Bug 19617 – [REG 2.085a] Much slower GC compared to 2.084

Status
RESOLVED
Resolution
INVALID
Severity
regression
Priority
P1
Component
druntime
Product
D
Version
D2
Platform
All
OS
All
Creation time
2019-01-26T11:03:57Z
Last change time
2019-03-13T09:18:55Z
Assigned to
No Owner
Creator
Basile-z

Comments

Comment #0 by b2.temp — 2019-01-26T11:03:57Z
I wanted to test something and took this code from the dlang tour: --- // Hey come on, just get the whole army! import std.algorithm : canFind, map, filter, sort, uniq, joiner, chunkBy, splitter; import std.array : array, empty; import std.range : zip; import std.stdio : writeln; import std.string : format; import std.datetime.stopwatch; void main() { StopWatch sw; sw.start; string text = q{This tour will give you an overview of this powerful and expressive systems programming language which compiles directly to efficient, *native* machine code.}; alias pred = c => canFind(" ,.\n", c); auto words = text.splitter!pred .filter!(a => !a.empty); auto wordCharCounts = words .map!"a.count"; zip(wordCharCounts, words) .array() .sort() .uniq() .chunkBy!(a => a[0]) .map!(chunk => format("%d -> %s", chunk[0], chunk[1] .map!(a => a[1]) .joiner(", "))) .joiner("\n") .writeln(); writeln(sw.peek); } --- - dmd args : -O -release -inline -boundscheck=off - exe generated with DMD 2.084 takes on average 110 µs - the one with DMD ~master (aa0c2062499419cc933f9bbf94cf88ec3244e2f9) takes on average 145 µs. Note that the same difference is observed without any DMD arg at all.

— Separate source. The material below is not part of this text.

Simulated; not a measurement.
{"series": "Adsorption of water and the alcohols, ROH, on bare GaN(10-10)", "what_changes": "the group R", "about": "These values are gathered from the members' own records, and the series may have further members that aren't given here. A pair of members is compared in the methods that have both. The methods disagree on it if two put it in opposite orders, each by more than any stated margin, and it's otherwise too close to tell if one is within that margin. Signs are counted likewise. A percentage is null where the mean size is within the margin. Agreement between methods doesn't show that they're right.", "quantities": [{"quantity": "adsorption energy, in eV", "methods_and_checks": ["Plane-wave PAW DFT, with one adsorbate in a periodic slab's cell. A learned potential proposed the poses, r²SCAN+rVV10 relaxed the best, and the other functionals took its lowest structure, which they relaxed again on metals and left as it was elsewhere, so another form may be lower in them. Each value is for the lowest structure found in which the adsorbate stays whole, counted from the clean slab and the free adsorbate, and is negative for binding. A member that reacted in every start has no such value, and is missing. Reactions weren't searched for and no barrier was calculated, so a member with no remark on a lower product may be only metastable too. Members can also differ in their cell, as each one's coverage shows, and unlike surfaces in their slab's thickness and in how fully they're ended."], "members": [{"member": "MeOH", "note": "1.0 per nm²; O bonded to the surface's Ga at 2.04 Å; the search also met a lower product of a reaction, at -2.42 eV in r²SCAN+rVV10; its class is unchecked against measurements", "r²SCAN+rVV10": -1.24, "rev-vdW-DF2": -1.06, "RPBE-D3": -0.95, "HSE06-D3": -1.18, "ωB97M-V": -1.24}, {"member": "EtOH", "note": "1.0 per nm²; O bonded to the surface's Ga at 1.98 Å, hydrogen-bonded; the search also met a lower product of a reaction, at -2.56 eV in r²SCAN+rVV10; its class is unchecked against measurements", "r²SCAN+rVV10": -1.77, "rev-vdW-DF2": -1.58, "RPBE-D3": -1.48, "HSE06-D3": -1.71, "ωB97M-V": -1.69}], "agreement": {"margin": 0.05, "all methods": {"on_each_member's_sign": {"agree": 2, "disagree": 0}, "on_each_pair's_order": {"agree": 1, "disagree": 0}}, "rev-vdW-DF2 against r²SCAN+rVV10": {"on_each_member's_sign": {"agree": 2, "disagree": 0}, "on_each_pair's_order": {"agree": 1, "disagree": 0}, "mean_difference": 0.185, "mean_absolute_difference_as_percent_of_the_mean_size": 12.3, "mean_absolute_difference_in_changes_between_members_as_percent_of_their_mean_size": 1.9}, "RPBE-D3 against r²SCAN+rVV10": {"on_each_member's_sign": {"agree": 2, "disagree": 0}, "on_each_pair's_order": {"agree": 1, "disagree": 0}, "mean_difference": 0.29, "mean_absolute_difference_as_percent_of_the_mean_size": 19.3, "mean_absolute_difference_in_changes_between_members_as_percent_of_their_mean_size": 0.0}, "HSE06-D3 against r²SCAN+rVV10": {"on_each_member's_sign": {"agree": 2, "disagree": 0}, "on_each_pair's_order": {"agree": 1, "disagree": 0}, "mean_difference": 0.06, "mean_absolute_difference_as_percent_of_the_mean_size": 4.0, "mean_absolute_difference_in_changes_between_members_as_percent_of_their_mean_size": 0.0}, "ωB97M-V against r²SCAN+rVV10": {"on_each_member's_sign": {"agree": 2, "disagree": 0}, "on_each_pair's_order": {"agree": 1, "disagree": 0}, "mean_difference": 0.04, "mean_absolute_difference_as_percent_of_the_mean_size": 2.7, "mean_absolute_difference_in_changes_between_members_as_percent_of_their_mean_size": 15.1}}}]}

Comment #1 by b2.temp — 2019-01-27T09:22:30Z
So it's likely the GC that's slower not the cde generated. If you add a GC.dsiable; before start the stopwatch the timing are similar using 2.084 and ~master.

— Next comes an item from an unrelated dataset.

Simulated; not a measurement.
{"formula": "Ta5Al3C", "space_group": "P6_3/mcm", "property": "surface energy and work function", "of": {"face": "(1 0 -1 1)", "termination": "half a plane of TaAl, with TaAl at 0.36 Å and Ta2C at 1.04 Å beneath it as cut"}, "method": {"name": "r²SCAN on a slab", "program": "dft", "known_error": "In our r²SCAN tests, work functions were 0.2 eV too low on average and up to 0.7 (37 faces of 16 crystals), and five elements' mean surface energies within 21% of measurement; compounds' are untested."}, "notes": ["The surface stress is rough: in our test on one face of a metal, it went from 0.8 to 1.9 N/m with the mesh and the thickness.", "The cut leaves half of one plane on each side, and a face that ends in a whole plane can have very different values.", "The cut breaks 27.1 Ta–Al (2.70 to 2.99 Å), 27.1 Ta–Ta (2.66 to 3.33 Å), 4.5 Al–Al (3.01 Å) and 4.5 Ta–C (2.24 Å) bonds per nm², for the two new faces together.", "The slab is bare and stoichiometric. A learned potential (PET-OMat) chose its cut and starting positions, from which r²SCAN relaxed it. A reconstruction may have been missed, and no other thickness was tried.", "The values leave out spin–orbit coupling."], "values": {"surface_energy_J_per_m2": 2.71, "work_function_eV": 4.28, "tensile_surface_stress_averaged_over_directions_N_per_m": 2.5, "outer_atoms_move_out_from_slab_middle_A": {"Ta": -0.44, "Al": 0.13}}, "structure": {"cell": {"a": 7.762, "c": 5.315}, "sites": [["Ta", "4d", "1/3", "2/3", 0], ["Ta", "6g", 0.2323, 0, 0.25], ["Al", "6g", 0.5914, 0, 0.25], ["C", "2b", 0, 0, 0]], "relaxed_in": "r²SCAN", "starting_structure": "a calculated one from the Materials Project", "slab": {"atoms": 108, "thickness_A": 12.5, "surface_cell": {"a": 7.76, "b": 17.14, "gamma": 90.0}}}, "ground_state": {"method": "r²SCAN", "program": "dft", "energy_above_hull_meV_per_atom": 42, "magnetic_order": "none"}, "notes_on_the_results": {"notes": ["Another cut of this face gives 2.67 J/m², as the mean of its two sides.", "Another cut of this face gives 2.71 J/m², as the mean of its two sides."]}, "run_times": {"this_property": ["The learned potential PET-OMat, first guess at the structure, which DFT may not use (18 atoms): 11 s on 4 vCPUs (AMD EPYC).", "The learned potential PET-OMat, screening and relaxations of candidate slabs, 3 runs (at most 112 atoms): from 62 s (1 face) to 3.8 min (12 faces) on 16 vCPUs, summing to 6.7 min.", "r²SCAN relaxation in a fixed cell, 2 runs (cell with vacuum): 15 s (36 atoms, 35 k-points, 4 steps) and 3.5 min (54 atoms, 20 k-points, 13 steps) on 16 vCPUs (AMD EPYC).", "r²SCAN single point, 2 runs (cell with vacuum): 3 s (36 atoms, 77 k-points) and 6 s (54 atoms, 42 k-points) on one H100 GPU.", "r²SCAN single point (18 atoms, 770 k-points): 2.5 min on 4 vCPUs (Intel Xeon Platinum 8375C).", "r²SCAN single point (18 atoms, 672 k-points): 41 s on 16 vCPUs (Intel Xeon).", "r²SCAN relaxation in a fixed cell, 4 runs (cell with vacuum): from 22 s (36 atoms, 25 k-points, 6 steps) to 9.1 min (108 atoms, 15 k-points, 12 steps) on 16 vCPUs (Intel Xeon), summing to 22 min.", "r²SCAN single point, 7 runs: from 10 s (18 atoms, 637 k-points) to 6.3 min (108 atoms, 28 k-points, cell with vacuum) on 16 vCPUs (Intel Xeon), summing to 15 min.", "Together these used 13 vCPU-hours and 9 s of an H100.", "These runs were for 6 cuts of its faces together."]}}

Comment #2 by r.sagitario — 2019-01-28T22:45:09Z
There is little difference on my system between 2.083 and git HEAD, maybe 110 µs and 120 µs, respectively. These number are way too small for a benchmark as every unrelated detail can make a big difference. If I make the text longer so that the time is a about 1ms (still very small), the absolute difference is about the same if at all noticable in the noise. The most likely related change in the GC is that intermediate allocation sizes are now supported, too (these were power of 2 only so far). This can lead to less memory being used for the same allocations (up to about 30%), but it also changes when collections are run. Appending to arrays might also reallocate a bit more often.
Comment #3 by b2.temp — 2019-01-31T11:31:04Z
I didn't want to blame you or discredit your recent work on the GC Rainer. I'll try bigger benchmark and close the issue if it appears that I have over-reacted to a micro benchmark.
Comment #4 by r.sagitario — 2019-02-01T07:31:14Z
No problem. I also noticed a couple of changes in the druntime benchmarks, some for the better, some for the worse. Those mostly boiled down to how many garbage collections are run which changes if memory is used differently.